The Sox won 11 of 19 games from the Yankees during the season and they were the hotter team going into Game 1 of the ALCS last night, with 40 wins in their previous 54 games.

They have more formidable starting pitching than the Yankees, or for that matter, either team playing for the National League pennant.

Their loopy mentality is perfect for taking on the potentially weighty psychological baggage of being so famous for failing.

"We"re idiots. But we"re experienced idiots." first baseman Kevin Millar said before Game 1 last night.

For years, no team in sports was more chronically grim, tense and defensive than the Sox. But last year's team was comfortable in its skin before losing to the Yankees in Game 7 of the ALCS, and this year's team is even looser with the departure by trade of grumpy shortstop Nomar Garciaparra.

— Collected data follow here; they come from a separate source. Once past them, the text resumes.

First-principles data

Q: What does r2SCAN+rVV10 give for C₁₀H₂₀MgO₁₂ (P1̄, No. 2)?
A: The average Mg Bader charge is 1.78 e, the average H Bader charge is 0.42 e, the average C Bader charge is 0.52 e and the average O Bader charge is -1.28 e.

Q: What does DFT-r2SCAN give for Au₂Zn₂Sb (I4/mmm, No. 139)?
A: The average Au Bader charge is -0.69 e, the average Zn Bader charge is 0.50 e and the average Sb Bader charge is 0.39 e.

We ran r2SCAN+rVV10 on Ca2Pt2Al (space group Immm) (+1.5% uniaxial strain along [001]) and found that its density of states within about 0.2 eV of the Fermi level is 0.380 states/eV per atom.

We ran GGA-PBEsol on orthorhombic Al7 In1 N2 P6 (space group Pmm2, orthorhombic) and found that its volume is 18.0 Å³/atom.

When Cu2AgInTiSe4 (space group P-42m) is calculated with HSE06, the volume is 26.0 Å³/atom.

We ran GGA-PBEsol on tetragonal Be1 Te2 Zn1 (space group I-42d, tetragonal) and found that its formation energy is -0.37 eV/atom.

When Hf3TiS8 (space group R-3m) is calculated with rSCAN, the mean electron effective mass is 0.63 m_e.

When B19 TiPd (ε_[100] = -3.6%, uniaxial) is calculated with LDA, the density of states within about 0.2 eV of the Fermi level is 1.253 states/eV per atom and the mean Fermi velocity is 2.687 10⁵ m/s.

We ran GGA-PBEsol on 211 MAX phase Nb<sub>2</sub>AlC (ε_[11-20] = +1.2%, uniaxial) and found that its density of states within about 0.2 eV of the Fermi level is 0.396 states/eV per atom, its energy relative to the unstrained cell is 1.622 meV/atom and its uniaxial stress, positive in tension is 3.098 GPa.

We ran HSE06 on orthorhombic Ge2 Si1 Sn1 (space group Amm2, orthorhombic) and found that its calculated smallest direct gap is 0.612 eV.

Computed values

At the r2SCAN level, the (100) facet of tetragonal ordered InP$_{0.4}$As$_{0.6}$ (I-4m2) (4.2 Å slab) shows a surface formation energy of 0.51 J/m2.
DFT results

Compound & Symmetry & Functional & Result \\
\hline
YLa3Sr3Te8 & R-3m, No. 166 & r²SCAN+rVV10 & Te 5p PDOS per atom integrated over occupied states 4.8; occupied Te 5p band center relative to the Fermi level -3.54 eV \\
RhRuSc2 & Fm-3m, No. 225 & DFT-r2SCAN & Sc 3d PDOS per atom integrated over occupied states 1.8; occupied Sc 3d band center relative to the Fermi level -2.09 eV; Ru 4d PDOS per atom integrated over occupied states 7.6; occupied Ru 4d band center relative to the Fermi level -1.75 eV; Rh 4d PDOS per atom integrated over occupied states 8.4; occupied Rh 4d band center relative to the Fermi level -2.56 eV \\
C17H23NO4 & P1, No. 1 & r²SCAN+rVV10 & N 2p PDOS per atom integrated over occupied states 3.1; occupied N 2p band center relative to the valence band maximum -3.71 eV \\
SnHfNiS3 & Cmcm, No. 63 & r²SCAN+rVV10 & S 3p PDOS per atom integrated over occupied states 4.6; occupied S 3p band center relative to the valence band maximum -4.38 eV \\
NiCr3P6Te2O24 & P1 & r²SCAN+U & Te 5s PDOS per atom integrated over occupied states 1.7; occupied Te 5s band center relative to the valence band maximum -10.43 eV; Te 5p PDOS per atom integrated over occupied states 2.0; occupied Te 5p band center relative to the valence band maximum -5.06 eV; O 2p PDOS per atom integrated over occupied states 5.0; occupied O 2p band center relative to the valence band maximum -3.98 eV \\
Nd3CoAlS7 & P63 & DFT-r2SCAN & Nd 5d PDOS per atom integrated over occupied states 1.8; Co 3d PDOS per atom integrated over occupied states 7.4; occupied Co 3d band center relative to the valence band maximum -2.43 eV; Al 3p PDOS per atom integrated over occupied states 1.6; S 3p PDOS per atom integrated over occupied states 4.8; occupied S 3p band center relative to the valence band maximum -2.45 eV \\
AlAu4Mg & C2/m, No. 12 & DFT-r2SCAN & Au 5d PDOS per atom integrated over occupied states 9.7; occupied Au 5d band center relative to the Fermi level -4.94 eV; Al 3p PDOS per atom integrated over occupied states 2.6; occupied Al 3p band center relative to the Fermi level -4.61 eV \\
CuEuSF & P4/nmm, No. 129 & DFT-r2SCAN & Eu 5d PDOS per atom integrated over occupied states 0.9; occupied Eu 5d band center relative to the valence band maximum -5.92 eV; Eu 4f PDOS per atom integrated over occupied states 6.9; occupied Eu 4f band center relative to the valence band maximum -0.14 eV; Cu 3d PDOS per atom integrated over occupied states 9.8; occupied Cu 3d band center relative to the valence band maximum -3.58 eV \\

DFT results

amorphous-phase InGaZnO4, O atom (bonded to 2 In and 1 Ga; 2.69 Å from the defect) at interstitial H (charge -1; as a hydroxyl; nearest metals Ga at 2.3 Å, In at 2.8 Å, In at 2.9 Å, In at 3.2 Å and In at 3.3 Å) by HSE06 on r2SCAN geometries (remark: such values missed their lab check; a learned potential made the glass; it may ionize in a larger cell; metals trap two of the electrons, and in HSE06 such forms are almost never as stable as charge +1) => oxygen-17 quadrupolar coupling C_Q 5.41 MHz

First-principles data

## InSbSn [F-43m]
vdW-DF-cx results
lowest optical-branch frequency at the BZ center (negative for an imaginary mode): 59.53 cm-1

Computed values

- tetragonal Ag3Co4Ti (#139): SOGGA average DOS within approximately ±0.2 eV of the Fermi level 1.181 states/eV per atom, spin polarization ratio near the Fermi energy -66.69 %, largest local magnetic moment (spin contribution) 1.364 μ_B
- monoclinic PtRuTiHfSb2 (#9): r2SCAN minimum optical phonon frequency ω_min at the Γ point (imaginary modes negative) 94.74 1/cm
- RuNO2F6 (Cmmm): HSE06+D3(BJ) magnetization M 0.3 Bohr magnetons per atom
- tetragonal LiPt2Ru (#123), in the unit cell of RuPt2Au: PBEsol average DOS within approximately ±0.2 eV of the Fermi level 0.882 states/eV per atom, Fermi velocity averaged over the Fermi surface 4.067 10⁵ m/s, free-carrier plasma energy averaged over all directions 5.974 eV, Drude ħω_p (ab-plane component) 6.949 eV, intraband plasma energy for polarisation parallel to the c axis 3.236 eV, ρ0λ averaged over transport directions 7.375 10⁻¹⁶ Ω m²
- Zr3Ti3Ge2As (P-62m): PBEsol calculated VBM–CBM gap 0.0 eV
- trigonal HgPbSSe (#156): PBEsol reciprocal of the direction-averaged inverse hole effective mass 0.542 m₀, Hill-averaged shear modulus GH 14.82 GPa, E_Hill 40.40 GPa, single-crystal elastic constant C11 74.72 GPa, single-crystal elastic constant C12 34.23 GPa
- rhombohedral Pt3Te5Se (#146): r2SCAN+SOC (remark: doubtful: it includes the strain energy of another functional's geometry) formation enthalpy -0.4 eV per atom
- LaTaO4 (Cmc21), -3.6% biaxial strain in the (010) plane: r2SCAN+D3(BJ)-ATM calculated direct gap Eg,dir 4.405 eV
- trigonal TiSi2C3 (#156), uniaxial [0001] strain of -2%: PBEsol on HSE06 bands + SOC (remark: doubtful) one-third of the trace of the electron mobility tensor at 300 K 99.82 cm2/V·s, μe along the stress axis at 300 K 32.70 cm2/V·s, μn (⊥ stress, avg., 300 K) 133.4 cm2/V·s
- tetragonal MnCuScGe2 (#119): r2SCAN minimum optical phonon frequency ω_min at the Γ point (imaginary modes negative) 98.75 1/cm
- tetragonal ordered Cs0.5K0.5GaS2 (#97): r2SCAN-L calculated VBM–CBM gap 3.0 eV
- CrMn2Ga (Fm-3m), +2.4% biaxial strain in the (001) plane: PBEsol (remark: doubtful) calculated VBM–CBM gap 0.0 eV
- tialite (aluminum titanate), uniaxial [001] strain of -1%: r2SCAN volume 10 A^3/atom
- tetragonal PtPd2RuGe2 (#115): PBEsol calculated VBM–CBM gap 0.0 eV
- orthorhombic GaMg2Si (#38), uniaxial [100] strain of -1.5%: r2SCAN minimum optical phonon frequency ω_min at the Γ point (imaginary modes negative) 131.6 1/cm
- D022 tantalum trialuminide (#139), sheared by +0.75% between the [100] and [001] axes: EAM (force field) (remark: without LO-TO splitting) ω_max(Γ) 278 1/cm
First-principles data

[DFT-LDA] Y3C2 (R-3m): volume = 20 A^3/atom
[HSE06 hybrid DFT] Sn₂Ge₅C (Cmm2): volume = 22 A^3/atom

New England itself no longer seems so fatalistically consigned to defeat in the wake of the Super Bowl successes of the New England Patriots.

It might have seemed that the Sox were still of a mind to capitulate when star pitcher Pedro Martinez said the Yankees were his "daddy' after a September defeat, but too much was made of the quote.

"I thought it was funny." Millar said. "I thought I was his daddy. I guess he left me."

From their unorthodox hairstyles to their humor to their fine blend of hitting, pitching and defense, these are the right Sox to end the curse.

If they can't do it, the darn thing might last another 86 years.

"We were five outs away last year." Millar said, referring to Game 7 of the ALCS, in which the Red Sox blew a late lead, 'and we have improved a lot since then. The Yankees are as tough and balanced as ever, but this is the first year when I really feel we"re about on the same playing field as them."

That line of reasoning is so popular this fall that Las Vegas oddsmakers favored the Sox over the Yankees going into the ALCS.

Even though the Yankees won 101 games and their seventh straight American League East title this season, their starting staff is shaky after Mike Mussina and they"re generally perceived as inferior to many of the Yankees teams that have won over the past decade.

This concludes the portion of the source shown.